Segment Start: Document section
The most obvious election night flop in Germany was that turned in by the Free Democrats. For the first time ever, the party will not be sending delegates to the federal parliament in Berlin.
But the Green Party, which as recently as 2011 looked like it might challenge the center-left Social Democratic Party (SPD) for the honor of being Germany's second largest party, also imploded. On Sunday, it managed a mere 8.4 percent of the vote, well below the 10.7 percent it won in 2009 -- and far, far below expectations.
Now the finger pointing has begun in earnest -- despite the fact that there remains a theoretical possibility that the Greens could end up as Chancellor Angela Merkel's junior coalition partner. On Monday, the party announced it would choose a new leadership team at a congress scheduled for November. Green co-chair Claudia Roth said that, after 13 years as one of the party's leaders, she will not be running for a top slot. Both parliamentary floor leader Renate Künast and Jürgen Trittin, one of the Greens' two top candidates in Sunday's election, followed Roth's example on Tuesday. Katrin Göring-Eckhardt , the party's other top candidate, has not yet indicated what she plans to do.
The pressure will be great to step down. Already, former party bigwigs and current leaders have begun venting their frustrations, with former Foreign Minister Joschka Fischer leading the way.
Segment End: Document section
**What to do:**
Answer these from the text on the German election above.
(a) Which party will, for the first time, send no delegates to the federal parliament?
(b) What share of the vote did the Green Party get on Sunday?
(c) In which month are the Greens scheduled to choose a new leadership team?
Segment Start: Information supplied
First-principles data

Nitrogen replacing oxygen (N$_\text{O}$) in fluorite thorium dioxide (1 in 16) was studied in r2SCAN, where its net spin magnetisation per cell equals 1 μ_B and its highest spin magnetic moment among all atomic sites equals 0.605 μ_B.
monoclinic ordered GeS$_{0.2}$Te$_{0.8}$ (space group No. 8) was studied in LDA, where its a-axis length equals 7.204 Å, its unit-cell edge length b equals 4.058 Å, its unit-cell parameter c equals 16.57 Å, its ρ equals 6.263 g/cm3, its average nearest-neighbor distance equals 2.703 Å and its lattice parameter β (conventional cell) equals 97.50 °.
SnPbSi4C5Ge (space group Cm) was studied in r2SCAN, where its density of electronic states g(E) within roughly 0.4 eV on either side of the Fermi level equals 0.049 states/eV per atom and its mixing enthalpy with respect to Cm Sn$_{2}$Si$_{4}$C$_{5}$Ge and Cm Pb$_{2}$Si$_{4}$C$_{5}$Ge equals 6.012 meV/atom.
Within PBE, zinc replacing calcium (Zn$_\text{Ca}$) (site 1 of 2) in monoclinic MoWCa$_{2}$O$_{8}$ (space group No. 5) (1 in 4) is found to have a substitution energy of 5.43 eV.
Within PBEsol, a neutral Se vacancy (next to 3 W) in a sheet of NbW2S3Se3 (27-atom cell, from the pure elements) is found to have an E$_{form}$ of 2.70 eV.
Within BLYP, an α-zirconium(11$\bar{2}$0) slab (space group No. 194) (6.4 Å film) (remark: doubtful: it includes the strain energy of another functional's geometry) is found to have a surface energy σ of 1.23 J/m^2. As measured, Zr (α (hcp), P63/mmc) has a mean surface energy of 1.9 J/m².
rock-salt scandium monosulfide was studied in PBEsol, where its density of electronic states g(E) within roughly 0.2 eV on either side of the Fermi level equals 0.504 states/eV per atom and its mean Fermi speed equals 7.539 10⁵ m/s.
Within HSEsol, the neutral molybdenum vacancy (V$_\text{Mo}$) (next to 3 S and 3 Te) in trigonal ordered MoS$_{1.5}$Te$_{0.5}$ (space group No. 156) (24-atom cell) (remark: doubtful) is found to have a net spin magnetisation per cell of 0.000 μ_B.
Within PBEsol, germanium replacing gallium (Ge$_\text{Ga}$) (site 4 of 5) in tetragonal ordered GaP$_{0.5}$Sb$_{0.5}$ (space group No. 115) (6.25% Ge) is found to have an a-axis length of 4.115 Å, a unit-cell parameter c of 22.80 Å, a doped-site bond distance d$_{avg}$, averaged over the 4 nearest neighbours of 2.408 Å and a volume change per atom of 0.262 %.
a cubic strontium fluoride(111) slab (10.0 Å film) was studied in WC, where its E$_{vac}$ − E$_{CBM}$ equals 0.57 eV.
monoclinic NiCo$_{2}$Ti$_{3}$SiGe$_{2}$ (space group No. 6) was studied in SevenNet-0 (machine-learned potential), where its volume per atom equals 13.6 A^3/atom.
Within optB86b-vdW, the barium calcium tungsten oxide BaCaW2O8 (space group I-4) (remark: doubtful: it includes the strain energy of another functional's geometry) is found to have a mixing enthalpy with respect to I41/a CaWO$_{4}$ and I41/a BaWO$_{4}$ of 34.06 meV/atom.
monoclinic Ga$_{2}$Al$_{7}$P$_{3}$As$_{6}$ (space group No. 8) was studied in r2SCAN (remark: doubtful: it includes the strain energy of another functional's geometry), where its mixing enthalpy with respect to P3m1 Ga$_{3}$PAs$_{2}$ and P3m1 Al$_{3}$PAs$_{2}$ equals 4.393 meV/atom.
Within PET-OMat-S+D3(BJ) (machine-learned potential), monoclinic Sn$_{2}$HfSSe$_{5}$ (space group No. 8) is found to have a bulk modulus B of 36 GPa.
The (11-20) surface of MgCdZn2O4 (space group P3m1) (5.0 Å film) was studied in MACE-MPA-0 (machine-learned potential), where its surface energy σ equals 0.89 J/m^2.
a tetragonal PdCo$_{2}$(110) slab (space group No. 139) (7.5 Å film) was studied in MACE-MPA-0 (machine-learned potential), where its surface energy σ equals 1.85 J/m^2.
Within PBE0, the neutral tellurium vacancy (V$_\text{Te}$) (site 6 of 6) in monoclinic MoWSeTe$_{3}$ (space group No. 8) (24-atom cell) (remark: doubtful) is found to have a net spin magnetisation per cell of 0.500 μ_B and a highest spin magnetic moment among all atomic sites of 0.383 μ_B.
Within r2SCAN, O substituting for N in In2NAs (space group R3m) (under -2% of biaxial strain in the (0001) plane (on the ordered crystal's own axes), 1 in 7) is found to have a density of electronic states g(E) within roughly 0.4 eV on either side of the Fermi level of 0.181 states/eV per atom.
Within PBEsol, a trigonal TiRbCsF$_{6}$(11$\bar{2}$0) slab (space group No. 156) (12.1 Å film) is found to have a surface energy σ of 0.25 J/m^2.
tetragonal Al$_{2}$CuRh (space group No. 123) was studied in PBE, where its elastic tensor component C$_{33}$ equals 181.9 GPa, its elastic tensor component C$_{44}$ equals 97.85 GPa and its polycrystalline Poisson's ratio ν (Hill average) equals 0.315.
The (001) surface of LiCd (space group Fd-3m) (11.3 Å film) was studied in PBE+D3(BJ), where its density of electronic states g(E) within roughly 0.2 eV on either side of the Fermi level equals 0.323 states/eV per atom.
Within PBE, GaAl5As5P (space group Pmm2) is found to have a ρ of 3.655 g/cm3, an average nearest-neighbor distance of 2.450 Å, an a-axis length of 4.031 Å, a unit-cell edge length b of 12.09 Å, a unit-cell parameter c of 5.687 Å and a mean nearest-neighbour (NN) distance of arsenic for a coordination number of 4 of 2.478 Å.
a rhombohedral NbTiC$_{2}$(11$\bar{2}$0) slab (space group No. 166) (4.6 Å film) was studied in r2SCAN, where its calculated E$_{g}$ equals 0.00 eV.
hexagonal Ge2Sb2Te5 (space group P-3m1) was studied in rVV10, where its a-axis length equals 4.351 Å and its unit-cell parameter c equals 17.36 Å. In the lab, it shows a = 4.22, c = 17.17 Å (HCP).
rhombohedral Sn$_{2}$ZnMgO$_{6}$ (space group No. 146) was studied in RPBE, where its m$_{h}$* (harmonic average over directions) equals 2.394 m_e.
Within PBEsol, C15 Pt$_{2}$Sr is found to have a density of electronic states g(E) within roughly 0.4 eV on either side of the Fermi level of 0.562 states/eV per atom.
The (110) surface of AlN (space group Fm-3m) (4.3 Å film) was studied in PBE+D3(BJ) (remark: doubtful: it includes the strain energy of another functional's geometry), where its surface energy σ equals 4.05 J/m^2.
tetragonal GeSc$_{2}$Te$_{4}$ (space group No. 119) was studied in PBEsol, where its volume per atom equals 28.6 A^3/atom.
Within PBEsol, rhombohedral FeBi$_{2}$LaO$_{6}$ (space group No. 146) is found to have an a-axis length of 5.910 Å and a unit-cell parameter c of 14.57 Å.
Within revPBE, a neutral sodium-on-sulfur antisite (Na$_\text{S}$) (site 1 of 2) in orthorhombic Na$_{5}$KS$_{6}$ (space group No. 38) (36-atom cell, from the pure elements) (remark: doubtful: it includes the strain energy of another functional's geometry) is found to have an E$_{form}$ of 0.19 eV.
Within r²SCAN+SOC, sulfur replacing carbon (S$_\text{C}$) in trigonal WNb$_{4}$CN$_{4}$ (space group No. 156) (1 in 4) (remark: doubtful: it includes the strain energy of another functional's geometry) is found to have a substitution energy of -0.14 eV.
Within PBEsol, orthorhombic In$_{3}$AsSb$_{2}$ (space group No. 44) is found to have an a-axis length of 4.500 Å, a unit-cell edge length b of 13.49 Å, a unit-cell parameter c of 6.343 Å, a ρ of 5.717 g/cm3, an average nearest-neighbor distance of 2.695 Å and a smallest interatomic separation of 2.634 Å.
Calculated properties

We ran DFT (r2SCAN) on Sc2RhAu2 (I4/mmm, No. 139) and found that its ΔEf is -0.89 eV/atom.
Segment End: Information supplied
Segment Start: Information supplied
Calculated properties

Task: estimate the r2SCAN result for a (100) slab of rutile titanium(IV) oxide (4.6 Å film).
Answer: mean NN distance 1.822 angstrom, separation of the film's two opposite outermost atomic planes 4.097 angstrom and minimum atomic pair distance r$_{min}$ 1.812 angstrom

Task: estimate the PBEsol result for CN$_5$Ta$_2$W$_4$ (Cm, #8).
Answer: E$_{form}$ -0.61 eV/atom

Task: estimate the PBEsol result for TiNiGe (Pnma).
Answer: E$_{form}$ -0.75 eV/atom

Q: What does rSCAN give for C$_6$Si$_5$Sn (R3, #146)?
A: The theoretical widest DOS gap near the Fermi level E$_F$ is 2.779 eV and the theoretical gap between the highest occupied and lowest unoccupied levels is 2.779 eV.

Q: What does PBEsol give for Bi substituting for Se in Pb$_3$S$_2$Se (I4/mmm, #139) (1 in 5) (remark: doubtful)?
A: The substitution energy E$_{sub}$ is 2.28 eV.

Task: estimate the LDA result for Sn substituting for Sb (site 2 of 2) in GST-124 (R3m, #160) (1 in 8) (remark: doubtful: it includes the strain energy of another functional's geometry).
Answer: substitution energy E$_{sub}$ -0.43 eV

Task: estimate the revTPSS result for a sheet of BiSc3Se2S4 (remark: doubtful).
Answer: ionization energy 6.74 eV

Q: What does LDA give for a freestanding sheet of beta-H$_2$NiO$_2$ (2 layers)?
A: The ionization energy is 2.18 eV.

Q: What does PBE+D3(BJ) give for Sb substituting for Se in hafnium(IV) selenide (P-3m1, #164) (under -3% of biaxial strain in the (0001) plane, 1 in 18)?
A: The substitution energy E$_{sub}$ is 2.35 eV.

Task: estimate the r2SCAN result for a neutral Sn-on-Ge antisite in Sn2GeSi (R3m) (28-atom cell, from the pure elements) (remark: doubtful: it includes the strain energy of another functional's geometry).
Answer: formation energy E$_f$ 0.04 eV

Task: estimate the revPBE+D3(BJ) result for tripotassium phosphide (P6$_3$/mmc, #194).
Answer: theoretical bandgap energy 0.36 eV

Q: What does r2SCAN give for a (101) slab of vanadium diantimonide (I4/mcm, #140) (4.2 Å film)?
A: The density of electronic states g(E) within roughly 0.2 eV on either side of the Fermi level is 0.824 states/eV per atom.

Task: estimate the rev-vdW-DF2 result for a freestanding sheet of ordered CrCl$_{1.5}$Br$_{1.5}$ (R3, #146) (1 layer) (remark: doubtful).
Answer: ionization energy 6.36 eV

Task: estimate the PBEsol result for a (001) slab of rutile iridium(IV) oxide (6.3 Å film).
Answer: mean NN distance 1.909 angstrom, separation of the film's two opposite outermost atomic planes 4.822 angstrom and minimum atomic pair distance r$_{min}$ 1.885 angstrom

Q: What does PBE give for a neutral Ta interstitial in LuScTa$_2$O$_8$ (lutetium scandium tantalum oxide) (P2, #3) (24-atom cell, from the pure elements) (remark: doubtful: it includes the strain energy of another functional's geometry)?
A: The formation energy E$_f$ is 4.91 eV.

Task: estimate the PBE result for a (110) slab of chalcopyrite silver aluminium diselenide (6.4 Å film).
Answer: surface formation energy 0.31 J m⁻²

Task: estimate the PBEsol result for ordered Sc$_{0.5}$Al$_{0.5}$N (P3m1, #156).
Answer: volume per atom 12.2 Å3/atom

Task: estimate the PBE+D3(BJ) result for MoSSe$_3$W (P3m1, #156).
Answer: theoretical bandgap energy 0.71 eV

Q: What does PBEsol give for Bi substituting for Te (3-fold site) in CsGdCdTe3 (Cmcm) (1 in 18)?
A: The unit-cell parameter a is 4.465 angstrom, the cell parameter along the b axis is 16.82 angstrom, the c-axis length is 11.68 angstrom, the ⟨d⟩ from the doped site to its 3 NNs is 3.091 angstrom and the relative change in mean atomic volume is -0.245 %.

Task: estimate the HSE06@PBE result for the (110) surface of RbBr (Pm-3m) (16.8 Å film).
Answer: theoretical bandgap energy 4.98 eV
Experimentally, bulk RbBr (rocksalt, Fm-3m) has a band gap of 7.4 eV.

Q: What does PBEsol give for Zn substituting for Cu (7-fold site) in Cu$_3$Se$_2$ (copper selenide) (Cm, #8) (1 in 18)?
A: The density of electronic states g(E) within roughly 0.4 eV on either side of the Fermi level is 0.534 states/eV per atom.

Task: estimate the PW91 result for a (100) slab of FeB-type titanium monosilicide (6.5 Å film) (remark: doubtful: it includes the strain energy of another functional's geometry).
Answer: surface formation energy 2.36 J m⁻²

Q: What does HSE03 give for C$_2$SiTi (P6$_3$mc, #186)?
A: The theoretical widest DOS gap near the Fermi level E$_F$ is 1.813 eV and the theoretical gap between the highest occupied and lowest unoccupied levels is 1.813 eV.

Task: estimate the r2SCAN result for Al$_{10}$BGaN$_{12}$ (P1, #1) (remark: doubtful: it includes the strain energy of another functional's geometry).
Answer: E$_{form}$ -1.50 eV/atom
Segment End: Information supplied
**Exercise output:**
(a) The Free Democrats.
(b) 8.4 percent.
(c) November.